Editorial: The Jevons Paradox Myth

By x344543 - IWW Environmental Union Caucus, April 6, 2023

As the climate crises deepens and the push to decarbonize the world's energy systems intensifies, a chorus of skeptical and pessimistic voices continually warns against placing hope in renewable energy as a solution (whether partial or wholly), arguing instead for vastly reducing energy consumption (as well as everything else). One of the most commonly invoked pieces of putative evidence made to bolster the argument is the oft cited, but poorly understood concept known as "Jevon's Paradox" (see also Wikipedia for a quick reference).

For example, in an article featured on the degrowth blog, Resilience (run by degrowth advocate Richard Heinberg), "Resources for a better future: Jevons Paradox", author Sam Bliss declares:

In 1865, (English economist William Stanley) Jevons found that as each new steam engine design made the use of coal more efficient, Britain used more coal overall, not less.

These efficiency improvements made coal cheaper, because steam engines, including the ones used to pump water out of coal mines, required less coal to produce a given amount of useful energy.
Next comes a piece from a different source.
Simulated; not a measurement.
{"property": "core-level binding energies and their shifts (XPS)", "surface": "bare GaN(10-10)", "species": "The face's own top atoms, with nothing added.", "structure_from": "r²SCAN+rVV10 in our DFT code relaxed it.", "series": ["Core levels of the bare nonpolar faces of hexagonal semiconductors, changing the compound", "Core levels of GaN(10-10), changing how the surface is ended"], "slab": "The slab was cut from the bulk crystal, with 4 bilayers and a bare, relaxed back. The lowest 2 are held. Here its cell has 48 Ga and 48 N in all, on 0.99 nm².", "definition": "A binding energy is the energy that takes one electron out of that atom's core shell, with the other electrons relaxed and the nuclei held, as in the main line of an X-ray photoelectron spectrum (XPS). It counts from the clean face's vacuum level, with the substrate's own lines held where they are on the clean face, as spectra are aligned in practice. A measured spectrum counts from the sample's Fermi level, and so lies several eV lower, so it's the distances between the lines here, the substrate's included, that compare with one. A shift is this line less the other, so that a positive one is a higher binding energy. Its initial-state part is the change in the depth of the shell's Kohn–Sham level without a hole, and its final-state part is the rest, which is negative where the hole is better screened. Satellites, multiplets and vibrations are left out.", "method": "Plane-wave PAW DFT in VASP 6.6.1, in r²SCAN, HSE06 and PBEsol, all on that one structure, with a cutoff of 450 eV, real-space projectors, Gaussian smearing of 0.05 eV, the Γ point, and the Coulomb kernel cut off across the vacuum. The PAW files are Ga_d and N_GW. Each energy is the difference of two self-consistent total energies, with and without the hole (ΔSCF). The hole is spherical and has no spin, and the rest of the core is frozen. The runs have no spin. The electron leaves the slab. Our own classical correction turns the thin slab, with a hole in every cell, into a thick solid with one hole. It treats the hole as a charge in a layered dielectric (after Komsa and Pasquarello, Phys. Rev. Lett. 110, 095505, 2013), whose permittivity is the slab's own answer to a field in r²SCAN. With a hole the bands' fillings are held, with few or no empty bands, so VASP's warnings of too few bands and of their order are expected. The energy is minimised until a step gains under 3 meV, or for at most 16 steps (twice, if those still gain over 30), in PBEsol from the ground state's orbitals, and then in each other functional from the last one's. That aims at the state which grows out of the ground state, though where the hole pulls an empty level down, electrons can drift into it. Charges are Bader's, from critic2, and count the hole's own. They're only a rough guide to a shift, since a hole makes its atom's basin swell, and the border between two atoms of one element moves easily. A bond here is a distance within about 0.4 Å of the sum of two covalent radii.", "scale": "The calculation gives only differences, so each functional is made to match one measured line of each element, which no shift depends on: N 1s at 405.52 eV in NH3 gas (as given by Jana and Herbert, 2023); Ga 2p3/2 at 1116.4 eV from the Fermi level in gallium (as given by the X-Ray Data Booklet), with HSE06 made to match r²SCAN on GaMe3 gas instead.", "known_errors": "Our lab check was on OH, water and small molecules on oxides, half of them on TiO₂, and OH on GaN. r²SCAN missed 14 measured shifts between two lines of one element in one sample by 0.30 eV on average, or 11% of their mean size (HSE06 by 0.31 eV and PBEsol by 0.29 eV), and by 1.1 at most, and had the right sign in 14 of the 14 of 0.2 eV or more. It missed 5 distances between lines of unlike elements by 0.28 eV on average, or 0.14% (HSE06 by 0.23 eV and PBEsol by 0.45 eV), and by 0.5 at most. That met our own marks. It had no case like this one, with such a species on this sort of substrate, so these values' errors may be larger. The scale of Ga is set in a metallic crystal, and carries over to other materials less well. On such scales r²SCAN's binding energies of gases were off from measurements by -0.1 to +0.1 eV for Sn, -1.2 to -0.3 eV for Ti, -1.1 to -0.3 eV for Cr, +0.3 to +0.4 eV for Fe and +0.2 to +0.9 eV for Co (at most 0.3%), and no other element was tested. A distance between such a line and another element's has that error too, and shifts between like compounds should be surer. In the tests by which we chose the PAW files, r²SCAN's shifts between molecules differed on average from those of all-electron PySCF, whose whole core relaxes, by 0.04 eV for N (1%; 8 molecules; 0.03 eV in the final-state part alone) and 0.08 eV for Ga (4%; 4 molecules; 0.27 eV in the final-state part alone). In tests on a few insulators and semiconductors, a line moved by 0.03 eV on average and 0.16 at most with the holes twice as far apart, at the same coverage (21 holes, in PBEsol); by 0.03 eV on average and 0.10 at most with a thicker slab (9 holes, in PBEsol); by 0.01 eV on average and 0.08 at most with a finer k-mesh (15 holes, in PBEsol); by 0.03 eV on average and 0.13 at most with a cutoff of 600 eV and exact projectors (9 holes, in r²SCAN). Between our thin slabs of one compound, the distance of the substrate's own lines from each other varies by up to about 0.4 eV (0.7 in SrTiO₃). A line also depends on its structure: bonds 0.02 Å shorter moved one molecule's Hf 4f by 0.22 eV.", "substrate": {"about": "Its own lines are of a hole on one atom near the clean slab's middle, which is only 5 Å under its outermost atoms, moved by their initial-state shifts to the mean of that element's atoms there.", "binding_energy_eV": {"Ga 2p3/2": {"r²SCAN": 1121.56, "HSE06": 1121.52, "PBEsol": 1121.49}, "N 1s": {"r²SCAN": 401.79, "HSE06": 401.79, "PBEsol": 402.08}}, "electronic_permittivity_in_the_slab's_middle_in_r²SCAN": 6.0}, "lines": [{"line": "N 1s", "atom": "N1", "which_is": "N bonded to 3 Ga", "atoms_like_it_with_itself": 6, "bond_lengths_ang": {"Ga": [1.81, 1.88, 1.88]}, "height_over_the_clean_face's_outermost_heavy_atom_ang": 0.0, "binding_energy_eV": {"r²SCAN": 400.98, "HSE06": 400.96, "PBEsol": 401.29}, "shifts": [{"from": "the substrate's own line", "eV": {"r²SCAN": -0.81, "HSE06": -0.83, "PBEsol": -0.79}, "initial-state_part_in_r²SCAN_eV": -0.92, "final-state_part_in_r²SCAN_eV": 0.11}], "in_r²SCAN": {"bader_charge_without_and_with_the_hole_e": [-1.53, -1.28], "correction_for_the_hole's_images_already_included_eV": 2.96}}, {"line": "Ga 2p3/2", "atom": "Ga2", "which_is": "Ga bonded to 3 N", "atoms_like_it_with_itself": 6, "bond_lengths_ang": {"N": [1.81, 1.9, 1.9]}, "height_over_the_clean_face's_outermost_heavy_atom_ang": -0.3, "binding_energy_eV": {"r²SCAN": 1122.21, "HSE06": 1122.27, "PBEsol": 1122.11}, "shifts": [{"from": "the substrate's own line", "eV": {"r²SCAN": 0.65, "HSE06": 0.76, "PBEsol": 0.62}, "initial-state_part_in_r²SCAN_eV": 0.68, "final-state_part_in_r²SCAN_eV": -0.03}], "in_r²SCAN": {"bader_charge_without_and_with_the_hole_e": [1.5, 1.75], "correction_for_the_hole's_images_already_included_eV": 2.9}}, {"line": "Ga 2p3/2", "atom": "Ga3", "which_is": "Ga bonded to 4 N", "atoms_like_it_with_itself": 6, "bond_lengths_ang": {"N": [1.88, 1.88, 1.94, 2.03]}, "height_over_the_clean_face's_outermost_heavy_atom_ang": -0.8, "binding_energy_eV": {"r²SCAN": 1121.22, "HSE06": 1121.18, "PBEsol": 1121.18}, "shifts": [{"from": "the substrate's own line", "eV": {"r²SCAN": -0.35, "HSE06": -0.34, "PBEsol": -0.31}, "initial-state_part_in_r²SCAN_eV": -0.47, "final-state_part_in_r²SCAN_eV": 0.12}], "in_r²SCAN": {"bader_charge_without_and_with_the_hole_e": [1.63, 1.96], "correction_for_the_hole's_images_already_included_eV": 2.91}}, {"line": "N 1s", "atom": "N4", "which_is": "N bonded to 4 Ga", "atoms_like_it_with_itself": 6, "bond_lengths_ang": {"Ga": [1.9, 1.9, 1.95, 2.01]}, "height_over_the_clean_face's_outermost_heavy_atom_ang": -0.9, "binding_energy_eV": {"r²SCAN": 402.21, "HSE06": 402.25, "PBEsol": 402.48}, "shifts": [{"from": "the substrate's own line", "eV": {"r²SCAN": 0.42, "HSE06": 0.46, "PBEsol": 0.4}, "initial-state_part_in_r²SCAN_eV": 0.37, "final-state_part_in_r²SCAN_eV": 0.05}], "in_r²SCAN": {"bader_charge_without_and_with_the_hole_e": [-1.58, -1.33], "correction_for_the_hole's_images_already_included_eV": 2.89}}], "agreement_of_the_functionals": {"shifts_whose_sign_they_agree_on": 4, "shifts_whose_sign_they_disagree_on": 0, "their_mean_span": "0.07 eV, or 12% of the shifts' mean size"}, "structure": {"about": "In Å, with z along the outward normal. The atoms with lines are numbered, and the slab's nearest atoms follow.", "cell_ang": [[10.845, 0.0, 0.0], [-4.937, 9.095, 0.0], [0.0, 0.0, 20.0]], "atoms": ["N1 0.00 0.00 0.00", "Ga2 9.23 2.97 -0.26", "Ga3 6.68 4.34 -0.80", "N4 2.64 -1.54 -0.89", "Ga 0.85 -1.57 -0.26", "N 8.38 4.55 0.00", "Ga 1.10 1.30 -0.80", "Ga -1.69 -0.21 -0.80", "N 5.59 3.03 0.00", "N 11.02 3.01 -0.89", "N 8.23 1.50 -0.89", "Ga 3.65 -0.06 -0.26", "N -0.15 -3.05 -0.89", "Ga 9.48 5.85 -0.80", "Ga 2.32 -0.94 -2.78", "N 6.98 3.80 -2.73", "Ga 6.44 1.46 -0.26", "Ga 10.69 3.61 -2.78", "Ga 7.90 2.09 -2.78", "N 11.17 6.06 0.00", "N 9.77 5.31 -2.73", "N 1.39 0.76 -2.73", "N -1.40 -0.75 -2.73", "Ga 3.89 2.82 -0.80", "N 5.43 -0.02 -0.89", "Ga 12.02 4.49 -0.26", "N 2.79 1.52 0.00", "N -2.79 -1.52 0.00"]}, "run_times": ["the ground state of a slab in VASP, in PBEsol and then r²SCAN and then HSE06, with its answer to a field (96 atoms): 1,692 s on 16 vCPUs (AMD EPYC).", "a core hole of a slab in VASP, in PBEsol and then r²SCAN and then HSE06, 6 runs (96 atoms): 1,150 to 1,547 s each on 16 vCPUs (AMD EPYC, Intel Xeon)."]}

Yet increasingly efficient steam engines made coal more valuable too, since so much useful energy could be produced from a given amount of coal.

That might be the real paradox: the ability to use a resource more efficiently makes it both cheaper and more valuable at the same time.

In Jevons’ time, more and more coal became profitable to extract as more and more uses of coal became profitable. Incomes increased as coal-fired industrial capitalism took off, and profits were continually invested to expand production further.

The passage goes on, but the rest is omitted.